Dated: March 31, 1997                       AMPLIDYNE, INC.

                                            By: /s/ Devendar S. Bains
                                                ---------------------
                                                Chief Executive Officer


INSTRUCTION: The form may be signed by an executive officer of the registrant or
by any other duly authorized representative. The name and title of the person
signing the form shall be typed or printed beneath the signature. If the
statement is signed on behalf of the registrant by an authorized representative
(other than an executive officer), evidence of the representatives's authority
to sign on behalf of the registrant shall be filed with the form.

                                   ATTENTION

     Intention misstatements or omissions of fact constitute Federal Criminal
     Violations (See 18 U.S.C. 1001).

                             GENERAL INSTRUCTIONS

1.   This form is required by Rule 12b-25 (17 CFR 240.12b-25) of the General
     Rules and Regulations under the Securities Exchange Act of 1934.

2.   One signed original and four conformed copies of this form and
     amendments thereto must be completed and filed with the Securities and
     Exchange Commission, Washington, D.C. 20549, in accordance with Rule
     0-3 of the General Rules and Regulations under the Act.
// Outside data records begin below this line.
Machine-learning estimates for real and hypothetical materials:

We ran ML-HSE06 on F1 O4 Sr2 V1 (Pbcm) and found that its estimated band-gap energy is 5.5 eV.
We ran ML-r2SCAN with HSE06 band edges on a MoAl5/InAlP2(001) Schottky contact (remark: this method failed a lab check) and found that its ΦBn is 1.0 eV.
When Bi(0001) on Sr-ended SrHfO3(010) (orthorhombic perovskite structure) is calculated with ML-r2SCAN+rVV10 with HSE06 band edges, the ΦBn is 3.6 eV.
We ran ML-r2SCAN+rVV10 on amorphous Ti42Hf33Al25 oxide (remark: a learned potential made the glass) and found that its elastic modulus (E) is 140 GPa.
When α-Ta(110) on monoclinic ZrS3(001) is calculated with ML-r2SCAN+rVV10 with HSE06 band edges (remark: this method failed a lab check), the ΦBn is 0.0 eV.
When Al on Bi's site in Bi2Mo3O12 (P21/c) is calculated with an ML model of the study of a defect (r2SCAN, against HSE06's band edges) (remark: further charges may be stable), the defect formation energy for a midgap Fermi level, minimized over the allowed atomic chemical potentials is 1.7 eV.
When the (011) face of Al3 Na1 S5 (P212121) is calculated with ML-r2SCAN, the E_vac − E_VBM is 5.7 eV.
We ran ML-r2SCAN on Pd1 Ru1 Si1 (Pnma) and found that its resistivity ρ at 300 K is 46 μΩ cm.
When the (110) face of O8 Sn4 Ta1 Tl1 (Cmmm) (from the bulk band edges) is calculated with ML-r2SCAN, the E_vac − E_VBM is 4.9 eV.
We ran ML-r2SCAN+U+rVV10 on the (0001) surface of Y3FeO6 (R-3) and found that its E_vac − E_VBM is 4.7 eV.
When a Se_Ge center in Ge1 Na2 Se3 (P21/c) is calculated with ML-r2SCAN+rVV10 with HSE06 band edges (remark: further charges may be stable), the acceptor level (0/1−) above Ev is 1.7 eV.
When two-layer MoCdSO6 is calculated with ML-r2SCAN+rVV10 (remark: this method failed a lab check), the separation energy per unit area is 0.45 J/m2.
When Li3GeTeSe2 (Pnma) is calculated with ML-r2SCAN+rVV10, the electron band mass is 0.7 m_e.
When the interchange of one Au atom and one V atom in Au3 V1 (Immm) (charge: 0) is calculated with ML-r2SCAN, the energy required to interchange two atoms on nearby lattice sites is 0.8 eV.
When Cd2 P1 Sb3 Sn2 (C2) is calculated with ML-HSE06 with spin-orbit coupling where it matters, averaged at 300 K, over all directions, the average effective mass of holes with the HSE06 hybrid functional is 0.24 m_e.
When a Nb_Y center in O7 S3 Si2 Y4 (I41/amd) (in the growth regime where the defect forms most readily) is calculated with ML-r2SCAN with HSE06 band edges (remark: further charges may be stable), the formation energy with the Fermi level at midgap is 2.1 eV.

CuGa2Si2 (space group P6_3/mmc, hexagonal) / ML-r2SCAN / bulk modulus: 90 GPa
# Neural-network predictions (not first-principles results)

With ML-r²SCAN, we obtain for intermetallic Sc3Mg [#194] a shear modulus G of 30 GPa.
Calculations on Ho3TeSe2F3 [R-3m] with ML-r²SCAN yield a clamped-ion dielectric permittivity ε(∞) of 6.0.
Calculations on the (0001) face of scandium aluminum silicide ScAl2Si2 [#164] with ML-r²SCAN yield a work function φ of 4.2 eV.
With ML-r²SCAN, we obtain for intermetallic CaGa11Al [#12] a ħω_p of 6.8 eV.
Calculations on antisite carbon on the hydrogen sublattice in C12H12N2O4 [#2] (in the growth regime where the defect forms most readily) with ML-r2SCAN with HSE06 band edges (remark: further charges may be stable) yield an energy of defect formation with the Fermi level at the gap centre of 1.5 eV.
Calculations on a neutral missing germanium atom in YGeTe3 [#148] (Ge-rich) with ML-r2SCAN+rVV10 yield a ΔE_f of 2.0 eV.
Calculations on PdIn on Si(110), with segregated Sc with ML-r²SCAN yield a specific interface energy γ_i of 0.3 J/m2.
Calculations on the (010) face of HfSiPb2W2O14 [#4] with ML-r²SCAN yield a surface energy per unit area of 0.8 J/m2.
Calculations on ThSiPO2N3 [#14] with ML-r²SCAN yield an ε_∞ (r2SCAN) of 4.6.
With ML-r²SCAN, we obtain for zinc diphosphide [#33] an isotopically pure average lattice thermal conductivity at 300 K (r2SCAN, BTE) of 21 W/(m K).
Calculations on melt-quenched amorphous Si0.85Sr0.15O1.85 with ML-HSE (remark: a learned potential made the glass) yield a predicted bandgap with tail states of 5.5 eV.
With ML-HSE, we obtain for Tl13H12N4O2 [P21/m] a predicted band gap of 0.4 eV.
Calculations on amorphous Mg58C24Zn18 oxide with ML-r2SCAN+rVV10 (remark: a learned potential made the glass) yield a formation energy of -2.5 eV per atom.
With ML-HSE, we obtain for N vacancy in CsHf2N3 [P-3m1] (remark: further charges may be stable) an E(+1/0) - E_VBM of 2.3 eV.
With ML-r²SCAN, we obtain for SbPd4H4 [#87] a predicted band gap of 0.0 eV.
With an ML model of a learned potential, we obtain for amorphous Ti55Ta45 oxynitride with 9% N a volumetric mass density of 5.6 g/cm^3.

The information

     contained in or filed with the form will be made a matter of public
     record in the Commission files.

3.   A manually signed copy of the form and amendments thereto shall be
     filed with each national securities exchange on which any class of
     securities of the registrant is registered.

4.   Amendments to the notifications must also be filed on form 12b-25 but
     need not restate information that has been correctly furnished. The
     form shall be clearly identified as an amendment notification.